An understanding of the relationship between sunspot activity and solar energy lay
more than thirty years in the future, however. Not until 1848 did Joseph Henry, the
first director of the Smithsonian Institution, demonstrate that sunspots were cooler
than the surrounding sun. It is not surprising, therefore, that a number of incorrect
and conflicting theories over the origins and effects of sunspots circulated as North
America’s weather began to change in 1816.
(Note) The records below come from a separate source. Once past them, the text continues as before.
Relaxed structures: NaZnAsO4

Films of NaZnAsO4 with (100) faces were cut to different thicknesses. Each has the bulk's composition, and bare surfaces. Indices refer to the conventional cell of the ordered crystal (I-4). The in-plane lattice was held at the bulk's, and all atoms relaxed.

NaZnAsO4 (I-4), relaxed in r2SCAN (VASP):
{"group": "I-4", "cell": {"a": 5.076, "c": 7.761}, "sites": [["As", "2b", 0, 0, 0.5], ["Na", "2a", 0, 0, 0], ["O", "8g", 0.171, 0.2223, 0.62], ["Zn", "2d", 0, 0.5, 0.75]]}

The (100) surface of NaZnAsO4 (I-4), 5.1 Å film, relaxed in r2SCAN (VASP):
14
Lattice="5.0766 0 0 0 7.7592 0 0 0 17.8305" pbc="T T F"
Na 2.336 3.809 7.247
O 2.589 1.465 7.589
O 2.747 6.3 7.553
O 5.034 4.042 7.963
O 0.39 7.581 8.197
As 2.079 7.73 8.21
Zn 4.487 5.93 8.296
Zn 3.127 2.051 9.534
O 2.149 3.701 9.633
As 0.46 3.85 9.62
O 2.581 0.162 9.868
O 5.025 5.344 10.242
O 4.867 2.42 10.278
Na 0.202 7.689 10.583

The (100) surface of NaZnAsO4 (I-4), 5.1 Å film, relaxed in PBEsol (Quantum ESPRESSO):
14
Lattice="5.1281 0 0 0 7.6571 0 0 0 17.8305" pbc="T T F"
Na 2.34 3.78 7.244
O 2.806 6.183 7.52
O 2.666 1.47 7.589
O 5.104 3.972 7.946
O 0.403 7.493 8.135
As 2.114 7.619 8.196
Zn 4.549 5.854 8.276
Zn 3.143 2.026 9.554
As 0.45 3.79 9.635
O 2.161 3.665 9.696
O 2.588 0.143 9.884
O 5.026 5.299 10.242
O 4.886 2.355 10.31
Na 0.224 7.608 10.586

The (100) surface of NaZnAsO4 (I-4), 7.7 Å film, relaxed in r2SCAN (VASP):
21
Lattice="5.0766 0 0 0 7.7592 0 0 0 20.3814" pbc="T T F"
O 1.732 1.352 6.607
O 2.962 6.484 6.901
Na 2.38 3.385 7.471
As 2.156 0.086 7.573
Zn 4.401 6.33 8.123
O 0.922 7.166 8.56
O 3.293 0.613 8.786
O 4.211 4.61 8.993
O 1.108 2.766 9.372
Na 0 0.676 10.191
Zn 2.538 1.736 10.191
As 0 3.775 10.191
O 3.969 2.766 11.009
O 0.866 4.61 11.388
O 1.784 0.613 11.596
O 4.155 7.166 11.821
Zn 0.676 6.33 12.259
As 2.921 0.086 12.809
Na 2.697 3.385 12.911
O 2.114 6.484 13.48
O 3.345 1.352 13.775

The (100) surface of NaZnAsO4 (I-4), 7.7 Å film, relaxed in PBEsol (Quantum ESPRESSO):
21
Lattice="5.1281 0 0 0 7.6571 0 0 0 20.3814" pbc="T T F"
O 1.759 1.363 6.555
O 3 6.361 6.851
As 2.176 0.082 7.535
Na 2.397 3.416 7.454
Zn 4.442 6.264 8.068
O 0.931 7.032 8.529
O 3.327 0.593 8.775
O 4.236 4.561 8.978
O 1.122 2.709 9.353
Na 0 0.629 10.191
Zn 2.564 1.709 10.191
As 0 3.73 10.191
O 4.006 2.709 11.028
O 0.892 4.561 11.404
O 1.801 0.593 11.606
O 4.197 7.032 11.852
Zn 0.686 6.264 12.313
As 2.952 0.082 12.846
Na 2.731 3.416 12.928
O 2.128 6.361 13.531
O 3.369 1.363 13.826

The (100) surface of NaZnAsO4 (I-4), 10.2 Å film, relaxed in r2SCAN (VASP):
28
Lattice="5.0766 0 0 0 7.7592 0 0 0 22.9322" pbc="T T F"
O 1.891 1.413 6.743
O 2.869 6.466 6.984
Na 2.439 3.525 7.419
As 2.147 0.097 7.699
Zn 4.387 6.311 8.113
O 0.819 7.266 8.606
O 4.234 4.492 8.761
O 3.265 0.446 8.997
O 1.272 2.881 9.349
As 0.038 3.807 10.044
Zn 2.6 1.787 10.212
Na 5.046 0.287 10.585
O 4.061 2.832 10.967
O 0.746 4.946 11.088
O 1.792 1.066 11.844
O 3.553 6.712 11.965
Na 2.569 4.167 12.347
Zn 5.015 5.666 12.721
As 2.5 7.686 12.888
O 1.266 6.761 13.583
O 4.35 4.326 13.935
O 3.381 0.612 14.171
O 1.719 3.386 14.326
Zn 3.228 2.432 14.82
As 0.391 3.976 15.234
Na 0.099 7.405 15.514
O 4.746 2.587 15.949
O 0.647 5.293 16.189

The (100) surface of NaZnAsO4 (I-4), 10.2 Å film, relaxed in PBEsol (Quantum ESPRESSO):
28
Lattice="5.1281 0 0 0 7.6571 0 0 0 22.9322" pbc="T T F"
O 1.876 1.412 6.661
O 2.909 6.348 6.914
Na 2.443 3.536 7.372
As 2.157 0.093 7.636
Zn 4.417 6.258 8.061
O 0.835 7.131 8.577
O 4.26 4.446 8.74
O 3.307 0.447 8.94
O 1.3 2.845 9.315
As 0.038 3.761 10.033
Zn 2.631 1.756 10.184
Na 5.113 0.242 10.58
O 4.115 2.754 10.968
O 0.75 4.913 11.1
O 1.814 1.084 11.832
O 3.577 6.583 11.965
Na 2.579 4.07 12.352
Zn 5.061 5.584 12.748
As 2.526 7.59 12.899
O 1.264 6.673 13.617
O 4.385 4.275 13.993
O 3.432 0.618 14.192
O 1.729 3.302 14.356
Zn 3.275 2.43 14.871
As 0.407 3.922 15.296
Na 0.121 7.365 15.56
O 4.783 2.52 16.018
O 0.688 5.24 16.272

The (100) surface of NaZnAsO4 (I-4), 12.8 Å film, relaxed in r2SCAN (VASP):
35
Lattice="5.0766 0 0 0 7.7592 0 0 0 25.4831" pbc="T T F"
O 1.834 1.408 6.651
O 2.852 6.444 6.929
Na 2.372 3.569 7.352
As 2.109 0.088 7.6
Zn 4.322 6.348 8.152
O 0.811 7.265 8.553
O 3.25 0.48 8.868
O 4.146 4.608 8.963
O 1.191 2.945 9.248
Zn 2.547 1.847 10.036
As 0.013 3.8 10.124
Na 4.984 0.428 10.458
O 4.053 2.708 10.932
O 0.81 4.716 11.312
O 1.731 1.062 11.641
O 3.704 6.88 11.923
As 2.538 0.044 12.742
Na 2.538 3.346 12.742
Zn 0 5.752 12.742
O 1.373 6.88 13.561
O 3.345 1.062 13.842
O 4.267 4.716 14.171
O 1.024 2.708 14.551
Na 0.092 0.428 15.025
Zn 2.53 1.847 15.448
As 5.064 3.8 15.359
O 3.885 2.945 16.235
O 0.931 4.608 16.52
O 1.827 0.48 16.616
O 4.266 7.265 16.931
Zn 0.754 6.348 17.331
As 2.967 0.088 17.883
Na 2.704 3.569 18.131
O 2.225 6.444 18.554
O 3.242 1.408 18.832

The (100) surface of NaZnAsO4 (I-4), 12.8 Å film, relaxed in PBEsol (Quantum ESPRESSO):
35
Lattice="5.1281 0 0 0 7.6571 0 0 0 25.4831" pbc="T T F"
O 1.841 1.404 6.558
O 2.921 6.332 6.845
Na 2.399 3.578 7.299
As 2.147 0.087 7.531
Zn 4.391 6.281 8.06
O 0.854 7.117 8.506
O 3.314 0.49 8.804
O 4.194 4.554 8.908
O 1.231 2.89 9.203
Zn 2.606 1.826 10.013
As 0.032 3.755 10.088
Na 5.073 0.377 10.432
O 4.115 2.656 10.924
O 0.841 4.692 11.286
O 1.759 1.069 11.618
O 3.745 6.761 11.911
As 2.564 0.037 12.742
Na 2.564 3.339 12.742
Zn 0 5.655 12.742
O 1.383 6.761 13.572
O 3.369 1.069 13.865
O 4.287 4.692 14.197
O 1.013 2.656 14.559
Na 0.055 0.377 15.051
As 5.096 3.755 15.395
Zn 2.522 1.826 15.47
O 3.897 2.89 16.28
O 0.934 4.554 16.575
O 1.814 0.49 16.679
O 4.274 7.117 16.977
Zn 0.737 6.281 17.423
As 2.981 0.087 17.952
Na 2.729 3.578 18.184
O 2.207 6.332 18.638
O 3.287 1.404 18.925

Other Americans attributed the snow and frigid temperatures to the unusually large
concentrations of ice still floating in the Great Lakes and—according to British merchant
sailors—in the North Atlantic, off the coast of Newfoundland. These immense fields
of ice purportedly absorbed substantial quantities of heat from the atmosphere, and
thereby reduced its temperature. Critics noted, however, that if this hypothesis were
true, coastal areas in New England (specifically, Maine, eastern New Hampshire) would
have endured deeper snows and lower temperatures than inland regions such as Vermont,
more than one hundred miles from the ocean. But they had not. Perhaps the afflicted
inland regions were cooled by the ice on the Great Lakes; yet this argument seemed
to go only round in circles. “Very cold weather produced great quantities of ice,”
concluded one skeptic quite properly, “and great quantities of ice, at their dissolution,
were the cause of uncommon cold weather.”